▶ Task prompt:
Check each statement against the AAC-Corpora-Collecting text below. Answer yes if it agrees and no if it does not, and quote the deciding words exactly.
1. The prediction engine is SwiftKey.
2. The AAC software heading that comes right before "Grid 3" is for Linux.
3. The research is about how to collect corpora/message histories.

Segment Start: Text segment

/AAC-Corpora-Collecting

Research figuring out how we collect corpora/message histories from AAC system

Primary LanguagePythonMIT LicenseMIT

AAC-Corpora-Collecting

Research figuring out how we collect corpora/message histories from AAC system

Windows OS Based AAC Software

Grid 3

  • Download a demo: https://thinksmartbox.com/product/grid-3/

  • Prediction engine is SwiftKey (you can see the .net sdk files of learned.json)

Segment End: Text segment
Segment Start: Input data

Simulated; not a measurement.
{"formula": "C10H10CdCl4N2", "space_group": "C2/c", "property": "refractive index and optical absorption", "method": {"name": "r²SCAN+rVV10 by independent particles, moved to HSE06's gap, without excitons, local fields, phonons or spin–orbit coupling", "program": "dft", "known_error": "In our tests on 54 crystals with direct gaps over 1.2 eV, it missed the refractive index measured below the gap by 3% on average, while Abbe numbers were about a quarter too high, and absorption near the edge was often only half the measured."}, "notes": ["Local fields would lower the index and the absorption most for light polarised perpendicular to its chains.", "The onsets share the error of HSE06's gap. In our tests on 150 semiconductors to which it gave 1 to 4 eV, HSE06 missed the measured gap by 0.3 eV on average, and was up to about 1 eV too narrow in ionic ones.", "Coordinates of k are in the reciprocal axes of the conventional cell.", "The remaining notes are on the crystal's structure and ground state.", "The gap in r²SCAN+rVV10 is typically 20 to 30% too narrow, by our tests."], "values": {"refractive_index_at_long_wavelengths": 1.87, "electronic_permittivity": 3.5, "refractive_index_at_589_nm": 1.94, "refractive_index_at_589_nm_by_polarisation": {"at 22° from c": 1.72, "along b": 2.0, "at 46° from a": 2.08}, "birefringence_at_long_wavelengths": 0.319, "birefringence_at_589_nm": 0.364, "abbe_number": 14, "onset_of_direct_absorption_at_1_per_μm_eV": 2.99, "onset_above_band_gap_eV": 0.06, "onset_of_direct_absorption_at_10_per_μm_eV": 3.23, "direct_absorption_at_589_nm_per_μm": 0, "efficiency_of_an_ideal_solar_cell_0.5_μm_thick_by_direct_absorption_percent": 4.5}, "structure": {"cell": {"a": 15.44, "b": 12.705, "c": 6.924, "beta": 114.17}, "sites": [["N", "8f", 0.2287, 0.0864, 0.1436], ["H", "8f", 0.0485, 0.2494, 0.9065], ["H", "8f", 0.0755, 0.0857, 0.3244], ["H", "8f", 0.2131, 0.2446, 0.1868], ["H", "8f", 0.2031, 0.411, 0.74], ["H", "8f", 0.2399, 0.0732, 0.6016], ["Cd", "4e", 0, 0.4162, 0.25], ["C", "8f", 0.0481, 0.0825, 0.8351], ["C", "8f", 0.0875, 0.1762, 0.94], ["C", "8f", 0.1021, 0.0098, 0.3954], ["C", "8f", 0.1785, 0.1759, 0.0959], ["C", "8f", 0.1933, 0.0056, 0.5496], ["Cl", "8f", 0.1053, 0.4389, 0.0258], ["Cl", "8f", 0.1153, 0.2768, 0.4924]], "relaxed_in": "r²SCAN+rVV10", "starting_structure": "a measured one from the Crystallography Open Database"}, "ground_state": {"method": "r²SCAN+rVV10", "program": "dft", "energy_above_hull_meV_per_atom": 182, "magnetic_order": "none"}, "notes_on_the_results": {"notes": ["Every transition is moved up by 0.82 eV, which makes the least direct gap 2.97 eV, as in HSE06. The band gap in HSE06 is 2.94 eV, and without phonons nothing is absorbed between the two.", "The transition across r²SCAN+rVV10's least direct gap, at the zone-boundary point k = (0.5, 0.5, 0), is forbidden or nearly so: its Kane energy 2|p|²/m is under 0.01 eV. The first transition at that point whose mean Kane energy is 1 eV or more lies 1.86 eV higher.", "Some polarisation reaches 1 per μm at 2.97 eV, and at 3.07 eV all of them do, a spread of 0.10 eV. The first polarisation lies along b and the last at 37° from a, 90° apart.", "Up to 10 eV, the mean ε₂, smoothed by 0.1 eV, has peaks of 1.0 at 3.3 eV, 4.8 at 4.9 eV, 3.4 at 6.5 eV and 3.5 at 8.4 eV.", "Sunlight (AM1.5G) offers 2.2 mA/cm² above the band gap of 2.94 eV, of which a film 500 nm thick on a mirror, with no reflection at its front, absorbs 1.9. With only the radiative loss of a perfect absorber with that gap, a film's efficiency would be 4.5%."]}, "run_times": {"this_property": ["HSE06 single point with band energies (54 atoms, 18 k-points, bands at 6 k-points): 50 s on 32 vCPUs (AMD EPYC).", "r²SCAN+rVV10 single point with independent-particle optics, 2 runs (54 atoms, 32 k-points): 29 s (1 k-point for the optics, 73 empty bands) and 9.3 min (142 empty bands, k·p interpolation between the k-points) on 16 vCPUs (AMD EPYC).", "Together these used 3.0 vCPU-hours."]}}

Segment End: Input data

▶ Solution to this problem:
1. Yes: "Prediction engine is SwiftKey"
2. No: "Windows OS Based AAC Software"
3. Yes: "Research figuring out how we collect corpora/message histories"